Analyzing Programs in the Era of Software 2.0
Xin Zhang, Peking University
2021-05-10 10:00:00 ~ 2021-05-10 11:30:00
With the software industry experiencing a major shift to machine learning, the programming systems community is facing both opportunities and challenges. On one hand, advances in machine learning provide new toolkits to build better programming systems to ensure software quality. On the other hand, as machine learning programs are increasingly being used in critical applications, it is now paramount to ensure their quality as well. In this talk, I will describe a set of new analysis techniques that address these opportunities and challenges.

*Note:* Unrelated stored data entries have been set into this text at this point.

compound & space group & case & functional & remark & result & observed \\
\hline
MnNi$_3$PdPt$_3$ & P4mm & - & PW91 & - & density of states within about 0.2 eV of the Fermi level 1.291 states/eV per atom; spin polarisation near the Fermi level -3.48 %; largest spin moment on one atom 3.143 μB & - \\
ordered Hf$_{0.5}$Zr$_{0.5}$O$_2$ & P4/mmm & - & GGA-PBEsol & - & energy of formation -3.6 eV/atom & - \\
BiLi$_2$O$_6$V & R3 & - & r2SCAN+rVV10 & - & calculated band gap 1.6 eV & - \\
Ti3AlN & Pm-3m & +1.5% biaxial strain in the (001) plane, other dimensions held & r²SCAN & - & energy relative to the unstrained cell 6.478 meV/atom; mean in-plane stress, positive in tension 4.877 GPa & - \\
ordered Mg$_{0.5}$Cd$_{0.25}$Zn$_{0.25}$O & P4mm & - & r²SCAN & doubtful: it includes the strain energy of another functional's geometry & energy of formation -2.1 eV/atom & - \\
ordered AgCl$_{0.5}$Br$_{0.5}$ & R-3m & (0001) biaxial strain, ε = -3% & GFN1-xTB (tight binding) & - & energy relative to the unstrained cell 2.820 meV/atom; mean in-plane stress, positive in tension -0.614 GPa & - \\
ordered Sn$_{0.5}$Si$_{1.5}$GeC & P3m1 & - & SCAN & doubtful: it includes the strain energy of another functional's geometry & energy of formation 0.2 eV/atom & - \\
AuVO2 & R-3m & - & PBE+D3(BJ) & - & density of states within about 0.2 eV of the Fermi level 0.400 states/eV per atom; mean Fermi velocity 3.095 10⁵ m/s; spin polarisation near the Fermi level 75.24 %; largest spin moment on one atom 0.970 μB & - \\
ordered Sc$_{0.6}$Ga$_{0.4}$N & C2/m & (001) biaxial strain, ε = -0.75% & GGA-PBEsol & - & hole mass (harmonic mean over directions) 0.475 m_e; energy relative to the unstrained cell 1.717 meV/atom; mean in-plane stress, positive in tension -3.322 GPa & - \\
F$_4$NaY & R-3m & uniaxially strained by +0.5% along [0001] & GGA-PBE & - & mean transverse strain -0.076 % & - \\
rutile O$_2$Sn & - & (110) biaxial strain, ε = -1.2% & GGA-PBEsol & - & volume 12 Å³/atom & unstrained O2Sn (P42/mnm): volume = 11.92 Å³/atom (diffraction) \\
N$_5$Sc$_3$Y$_2$ & I4/mmm & - & DFT-LDA & - & calculated band gap 0.0 eV & - \\
C$_4$ThZn$_4$ & I4/m & - & PET-OMat-S (machine-learned potential) & - & volume 13 Å³/atom & - \\
L10 NiFe & P4/mmm & - & GGA-PBEsol & - & volume 11 Å³/atom & volume = 11.49 Å³/atom (diffraction) \\
Ge$_2$Si$_2$Ti$_3$W & Pm & - & vdW-DF-cx & - & density of states within about 0.2 eV of the Fermi level 0.546 states/eV per atom & - \\
CdPb$_2$Sn$_3$Te$_6$ & P4/mmm & uniaxially strained by +0.5% along [110] & GGA-PBEsol & - & lattice constant a 4.462 Å; lattice constant c 18.79 Å; density 7.317 g/cm³; mean distance to the nearest neighbour 3.080 Å; shortest distance from Sn to its first shell of neighbours 3.054 Å; longest distance from Sn to its first shell of neighbours 3.183 Å & - \\
CoEuTl & Pnma & - & PBE+U & - & energy of formation 0.1 eV/atom & - \\
Rh3Pb2Se2 & R-3m & - & SevenNet-l3i5 (machine-learned potential) & - & volume 21 Å³/atom & - \\
ordered AlP$_{0.5}$As$_{0.5}$ & Pm & - & PBE+D3 & doubtful: it includes the strain energy of another functional's geometry & energy of formation -0.6 eV/atom & - \\
Ba$_2$O$_6$PbZr & P4/mmm & - & MACE-MPA-0 (machine-learned potential) & - & shear modulus (Hill average) 67.09 GPa; Young's modulus (Hill average) 170.6 GPa; elastic constant C11 213.8 GPa; elastic constant C12 89.26 GPa; elastic constant C13 70.42 GPa; elastic constant C33 232.7 GPa & - \\
Pr6Mn23Bi & Fm-3m & - & GGA-PBE & 4f levels left out & calculated gap between filled and empty bands at the mesh's k-points, which can be wider than the band gap (0 if under 0.1 eV) 0.00 eV & - \\
BiIn$_3$O$_6$ & R3 & uniaxially strained by +2% along [11-20] & PET-OMAD-S (machine-learned potential) & - & volume 14 Å³/atom & - \\
Mn2CuAl & Pmmm & - & r2SCAN+rVV10 & - & net moment 1.6 μB/atom & - \\
ordered Ge$_{0.5}$Si$_{0.5}$O$_2$ & P-42$_1$m & in the SnSiO$_4$ lattice & GGA-PBE & without LO-TO splitting & top optical phonon 699 cm-1 & - \\
CoNi$_2$Pd$_3$ & C2/m & - & LDA (VWN) & - & density of states within about 0.2 eV of the Fermi level 1.290 states/eV per atom; spin polarisation near the Fermi level -72.10 %; largest spin moment on one atom 1.929 μB & - \\
CsFLaN & R3m & uniaxial ε_[11-20] = +3%, ε$_⊥$ = 0 & PBE+D3(BJ) & - & calculated band gap 1.6 eV & - \\
KScZr2O6 & Amm2 & - & HSEsol & - & calculated smallest direct gap 5.584 eV & - \\
NaCrO2 & C2/m & - & r²SCAN & - & mean electron mass 1.13 m_e & - \\
BN & P-6m2 & - & DFT-LDA & - & volume 9 Å³/atom & BN (F-43m): volume = 5.91 Å³/atom (diffraction) \\
VNbC2 & P4/mmm & - & GGA-PBE & - & density 6.785 g/cm³; mean distance to the nearest neighbour 2.165 Å; lattice constant a 3.080 Å; lattice constant c 4.330 Å; mean distance from the V site to its 6 nearest neighbours 2.174 Å & - \\
ordered SnS$_{1.5}$Se$_{0.5}$ & Cm & - & HSE & - & calculated band gap 1.7 eV & - \\
AsSb3Se3Te3 & Cm & - & PBE+D3(BJ) & doubtful: the gap is so narrow that the bands may be inverted & mean electron mass 0.16 m_e & - \\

First, I will talk about a data-driven framework for improving program analyses. It enables both online and offline learning by incorporating probabilities in the representation, which is conventionally only logical. While the logical part still encodes the expert knowledge from the analysis designer and ensures correctness, the probabilistic part now offers new abilities to handle uncertainties. Our approach reduces the number of false positives by 70% for foundational program analyses like datarace detection and pointer analysis. In addition, our inference engine can solve problems containing up to 10^30 clauses from various domains including program analysis, statistical AI, and Big Data analytics.
While existing program analyses work well with conventional programs, they cannot be applied to analyzing novel properties that arise in machine learning. To address this challenge, we have developed program analyses for emerging properties such as interpretability and fairness. Our interpretability analysis is the first that uses corrections as actionable feedback to judgments made by a neural network. And our fairness analysis can scale to models that are more than five orders of magnitude larger than the largest previously-verified model. To enable building machine learning programs that satisfy these properties by construction, we have also developed a probabilistic programming language that supports distributional inference and causal inference.
Xin Zhang is an assistant professor in the department of computer science and technology at Peking University. His research areas are programming languages and software engineering, with a focus on the interplay between programming systems and machine learning. On one hand, he leverages machine learning ideas to improve the usability of programming systems. On the other hand, he develops new analyses and languages to ensure the quality of machine learning programs. His work has received Distinguished Paper Awards from PLDI'14 and FSE'15. Xin was a postdoctoral associate at MIT CSAIL from 2017 to 2020 and received his Ph.D. from Georgia Tech in 2017 which was partly supported by a Facebook Fellowship.